The most flexible approach treats knot locations as parameters to optimize alongside the spline coefficients. This is called free-knot spline regression.
The Optimization Problem:
Given $K$ knots and spline coefficients $\boldsymbol{\beta}$, minimize: $$\mathcal{L}(\xi_1, \ldots, \xi_K, \boldsymbol{\beta}) = \sum_{i=1}^n (y_i - s(x_i; \xi_1, \ldots, \xi_K, \boldsymbol{\beta}))^2$$
This is a nonlinear, non-convex optimization problem—much harder than the fixed-knot case.
Free-knot optimization is difficult: (1) The objective is non-convex with many local minima; (2) The number of local minima grows exponentially with K; (3) Gradient-based methods require careful handling of the discontinuous coefficient structure; (4) Good initialization is crucial.

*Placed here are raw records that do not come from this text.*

Task: estimate the ML-r²SCAN+rVV10 shifted to the HSE06 gap result for C4H7AsO2Te2 (Fdd2).
Answer: refractive index at 589 nm 2.43

Task: estimate the ML-r²SCAN+rVV10 shifted to the HSE06 gap result for I6InNaSr2 (R3).
Answer: refractive index at 589 nm 2.03

Q: What does ML-r²SCAN+rVV10 shifted to the HSE06 gap give for Ti2Sn4H27C33Se6Cl3 (P-1)?
A: The refractive index at 589 nm is 2.28.

Q: What does ML-r²SCAN+rVV10 shifted to the HSE06 gap give for Bi3Cl4LaO4 (Amm2)?
A: The refractive index at 589 nm is 2.31.

Task: estimate the ML-r²SCAN shifted to the HSE06 gap+SOC result for Al4B6O15 (C2/c).
Answer: refractive index at 589 nm 1.63

Task: estimate the ML-r²SCAN shifted to the HSE06 gap result for BaAu3GaS4 (P-1).
Answer: refractive index at 589 nm 2.73

Task: estimate the ML-r²SCAN shifted to the HSE06 gap result for HfF4 (hafnium fluoride) (I41/amd).
Answer: refractive index at 589 nm 1.58

Q: What does ML-r²SCAN+rVV10 shifted to the HSE06 gap give for OsRuS4 (P21/c)?
A: The refractive index at 589 nm is 4.22.

Task: estimate the ML-r²SCAN+U shifted to the HSE06 gap result for GaO3Rb (P21/c).
Answer: refractive index at 589 nm 1.62

Task: estimate the ML-r²SCAN+U shifted to the HSE06 gap result for Fe3Li3RbSe6 (P4/m).
Answer: refractive index at 589 nm 2.93

Q: What does ML-r²SCAN shifted to the HSE06 gap give for BaCu2F8 (P-1)?
A: The refractive index at 589 nm is 1.79.

Task: estimate the ML-r²SCAN shifted to the HSE06 gap result for NaHf3H7Se2O10 (Cm).
Answer: refractive index at 589 nm 1.84

Q: What does ML-r²SCAN+rVV10 shifted to the HSE06 gap give for Cs2AgCl7 (I4/mmm)?
A: The refractive index at 589 nm is 2.71.

Task: estimate the ML-r²SCAN shifted to the HSE06 gap result for Ca2O6Rb2U (C2/m).
Answer: refractive index at 589 nm 1.80

Q: What does ML-r²SCAN+rVV10 shifted to the HSE06 gap give for AlSbTe (R-3m)?
A: The refractive index at 589 nm is 3.55.

Q: What does ML-r²SCAN shifted to the HSE06 gap+SOC give for NaSH·H2O (C2/m)?
A: The refractive index at 589 nm is 1.66.

Q: What does ML-r²SCAN shifted to the HSE06 gap give for Ga2HfO6Sr (P1)?
A: The refractive index at 589 nm is 1.91.

Q: What does ML-r²SCAN+U shifted to the HSE06 gap give for Co2F8FeRb (Cmmm)?
A: The refractive index at 589 nm is 1.57.

Q: What does ML-r²SCAN+U give for NiO13V4Zn3 (Cmce)?
A: The refractive index at 589 nm is 2.42.

Q: What does ML-r²SCAN shifted to the HSE06 gap give for BiLiS3Sr (Cmcm)?
A: The refractive index at 589 nm is 2.97.

Task: estimate the ML-r²SCAN+U shifted to the HSE06 gap result for BaW2(PO4)3 (Imm2).
Answer: refractive index at 589 nm 1.77

Task: estimate the ML-r²SCAN shifted to the HSE06 gap result for Cu4LaMg3Na3O6 (P1).
Answer: refractive index at 589 nm 2.57

Q: What does ML-r²SCAN shifted to the HSE06 gap give for KTaS3 (C2/m)?
A: The refractive index at 589 nm is 3.28.

Task: estimate the ML-r²SCAN+rVV10 shifted to the HSE06 gap result for C7H12Cl3PAu4 (P-1).
Answer: refractive index at 589 nm 2.13

Task: estimate the ML-r²SCAN+rVV10 shifted to the HSE06 gap result for NbO4V (Pm).
Answer: refractive index at 589 nm 2.50

Q: What does ML-r²SCAN shifted to the HSE06 gap give for Sr2AuO2F (R-3m)?
A: The refractive index at 589 nm is 1.97.

Task: estimate the ML-r²SCAN+U+rVV10 shifted to the HSE06 gap result for Cl6KLuV (P-31c).
Answer: refractive index at 589 nm 1.71

Task: estimate the ML-r²SCAN shifted to the HSE06 gap result for As2O8Pt3 (P-1).
Answer: refractive index at 589 nm 2.31

Task: estimate the ML-r²SCAN shifted to the HSE06 gap result for CeSF (cerium fluorosulfide) (P4/nmm).
Answer: refractive index at 589 nm 2.42

Task: estimate the ML-r²SCAN shifted to the HSE06 gap result for Ba9Cd4O16Sr3 (Pnma).
Answer: refractive index at 589 nm 2.03

Q: What does ML-r²SCAN shifted to the HSE06 gap+SOC give for Cl4Na2Pb (Cmmm)?
A: The refractive index at 589 nm is 1.84.

Task: estimate the ML-r²SCAN shifted to the HSE06 gap result for VO2F (Pca21).
Answer: refractive index at 589 nm 2.30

For these reasons, free-knot splines are less commonly used than fixed-knot or smoothing splines.
Optimization Approaches:
Coordinate Descent: Alternate between optimizing one knot (with others fixed) and optimizing coefficients. Simple but slow.
Gradient-Based Methods: Compute gradients w.r.t. knot locations using the chain rule. Requires differentiability (not straightforward for B-splines).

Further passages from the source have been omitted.